‘Yugoslav Tribunal’ in hands of organized crime
The following is from an editorial by Werner Pirker in the German daily newspaper, Junge Welt, Nov. 30, translated by John Catalinotto. Pirker writes about the NATO-created Tribunal on the former Yugoslavia, which persecuted President Slobodan Milosevic and other Serb leaders following its creation.
The United Nations Security Council’s unlawfully appointed tribunal for war crimes in the former Yugoslavia — only the U.N. General Assembly should have called it into being — is brazenly flaunting its criminal character. Two weeks ago the Croatian general, Ante Gotovina, who was convicted of war crimes in 2005 and sentenced to 18 years in prison, was acquitted in a second trial. Now the former KLA (“Kosovo Liberation Army”) commander and former Kosovo prime minister, Ramush Haradinaj, whose first trial in 2008 had already ended in an acquittal, left the Hague, Netherlands, as a free man.
Even The Hague judges could not dispute that the KLA committed crimes — not only against Serbs and other non-Albanian Kosovars, but also against pro-Yugoslav Albanians who opposed the insurgents’ ethnocentric terror regime.
The court’s opinion, however, was that there was no evidence proving the guilt of Haradinaj and two of his co-defendants. Had the defendants been Serbs, then the Tribunal would have brought the charges under the guarantee of applying the principle — that it had itself invented — that there was a “joint criminal enterprise” (JCE).
In the case of Croatian massacre generals and that of the KLA commander of Western Kosovo known as “the Butcher,” no assumption was made that the defendant was per se a member of a collective group of murderers. According to the logic of The Hague Tribunal, since they are not Serbs, they therefore could not have been involved in a plan that ranged from ethnic cleansing to genocide.
Gotovina was the supreme commander of “Operation Lightning,” which was involved with massive ethnic cleansing to allow for the integration of the hitherto predominantly Serb-inhabited Krajina province into the Croatian federation.
Haradinaj was one of the most brutal enforcers of the full Albanianisation of the southern Serbian province. The alleged ethnic cleansing of Kosovar Albanians by the Serbs and the threat of genocide were pretexts for the bombing campaign against Yugoslavia in 1999. In reality, the Kosovo residents were fleeing the NATO bombing. After the destruction was completed, the ethnic cleansing began — with the goal of a pure Albanian Kosovo.
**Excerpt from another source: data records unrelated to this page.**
HSE06 predicts that Co3Si2Ge (P-3m1) (remark: doubtful: it includes the strain energy of another functional's geometry) has a ΔH_mix relative to CoSi (Pm-3m) and CoGe (Pm-3m) of 27.91 meV atom⁻¹.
DFT results

(100) In2STe2 surface (Imm2), 6.5 Å thin film | hybrid DFT (HSE06) | electron affinity 3.85 eV
In6P3AsSb2 (Pm) | DFT (r2SCAN) | lattice constant a 7.547 Å | lattice constant b 4.349 Å | lattice constant c 10.65 Å
(110) Mg3PtAu2 surface (P4/mmm), 11.2 Å thin film | hybrid DFT (HSE06) (remark: doubtful) | density of states within about 0.2 eV of the Fermi level 0.298 states/eV per atom
cubic inverse perovskite Ba3SnN, neutral Sn self-interstitial, 40-atom supercell, elemental reference states | hybrid DFT (HSE06) (remark: doubtful: it includes the strain energy of another functional's geometry) | formation energy -1.27 eV
YScPt4Al2 (P-6m2), neutral Al vacancy, supercell size: 32 atoms | HSE03 | density of states within about 0.4 eV of the Fermi level 0.432 states/eV per atom
Hf6Rh8NiPt (I4/mmm) | AM05 | density of states within about 0.4 eV of the Fermi level 0.545 states/eV per atom
(010) Pb4Cd2S3Se3 surface (C2/m), 12.4 Å thin film | DFT (PBEsol) | ionization energy 4.55 eV
(010) YPtAg surface (Cmcm), 14.3 Å thin film | BEEF-vdW | density of states within about 0.2 eV of the Fermi level 0.472 states/eV per atom
CoPtF6 (R-3), Co-site Ni, on 1 of 4 sublattice sites | B3PW91 | computed widest gap near the Fermi level 3.386 eV | computed gap between filled and empty levels 3.386 eV | net spin moment of the cell 11 μB | largest spin moment on one atom 2.756 μB
(001) Au5Zn2Ga2 surface (C2/m), 10.5 Å thin film | hybrid DFT (HSE06) (remark: doubtful) | density of states within about 0.2 eV of the Fermi level 0.206 states/eV per atom
(001) wolframite-type NiMoO4 surface, 7.3 Å thin film | hybrid DFT (HSE06) (remark: not the ground state) | largest spin moment on one atom 1.703 μB
1T-VS2 (P-3m1), vanadium-site Mo, on 1 of 9 sublattice sites | PBEsol+DMFT | largest lasting moment of a d shell in the paramagnet 0.312 μB | largest instantaneous moment of a d shell 1.815 μB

DFT results

We ran SG4 on Pt3SSe3Te2 [Cm, no. 8] and found that its average DOS within approximately ±0.2 eV of the Fermi level is 0.328 states/eV per atom.
We ran DFT-LDA on P replacing As (next to 1 Ga and 3 In) in In2GaAlAs4 [Pm, no. 6] (sublattice concentration 1/16) (remark: doubtful: it includes the strain energy of another functional's geometry) and found that its substitutional energy is -0.14 eV.
When Pt3Cu16Au2Zn3 [P1, no. 1] (dopants close together) is calculated with r2SCAN-L (remark: doubtful: it includes the strain energy of another functional's geometry), the pair binding energy (negative = bound) is -0.017 eV.
We ran DFT (PBEsol) on Fe2Ni5 [R-3m, no. 166] and found that its E_form is 0.00 eV per atom.
When TiRh3 [Pm-3m] is calculated with WC, the average DOS within approximately ±0.4 eV of the Fermi level is 0.899 states/eV per atom.
When Mg4CdGeS4Te2 [Cm, no. 8] is calculated with PET-MAD-S 1.6 (machine-learned potential), the E_form is -1.06 eV per atom.
We ran HSE06 hybrid DFT on the (100) face of Cu2GaAsSe4 [I-42m, no. 121] (5.7 Å thin film) and found that its conduction band minimum below the vacuum level is 5.84 eV.
When Al replacing Mg in BaMgSiS4 [P21/m, no. 11] (sublattice concentration 1/4) is calculated with r2SCAN meta-GGA, the total spin magnetic moment of the cell is 1 μ_B and the largest local magnetic moment (spin contribution) is 0.290 μ_B.
We ran HSEsol on the (10-10) face of Y3PdAl3Si2 [P-62m, no. 189] (17.8 Å thin film) and found that its E_vac − EF is 2.90 eV.
When a neutral Ca-on-Ba antisite defect (site 1 of 5) in Ba5Ca [Amm2, no. 38] (36-atom supercell, Ca-rich conditions) is calculated with PET-OMat-S (machine-learned potential), the ΔEf is 0.16 eV.
We ran HSE06+D3(BJ) on a 2D slab of AgSeO3 [P21/m, no. 11] (2L) and found that its E_vac − EF is 6.16 eV.
We ran r2SCAN+D3(BJ) on a neutral missing Hf atom in HfSe5 [Cmcm, no. 63] (supercell size: 36 atoms) (remark: doubtful: the moment doesn't fit the electron count, so bands are partly filled on this k-mesh) and found that its total spin magnetic moment of the cell is 1 μ_B and its largest local magnetic moment (spin contribution) is 0.151 μ_B.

The judges of The Hague not only are aware of the crimes committed by the KLA, they also know why they lack of evidence about it. And they said that openly in the justification of their findings. Since everyone who made statements in his first trial that incriminated Haradinaj attracted the murderous arm of the KLA, there were no longer witnesses who would dare to speak out against the organized gang of criminals who were now wielding state power. The Hague Tribunal has apparently subordinated itself to the Mafia’s conception of justice.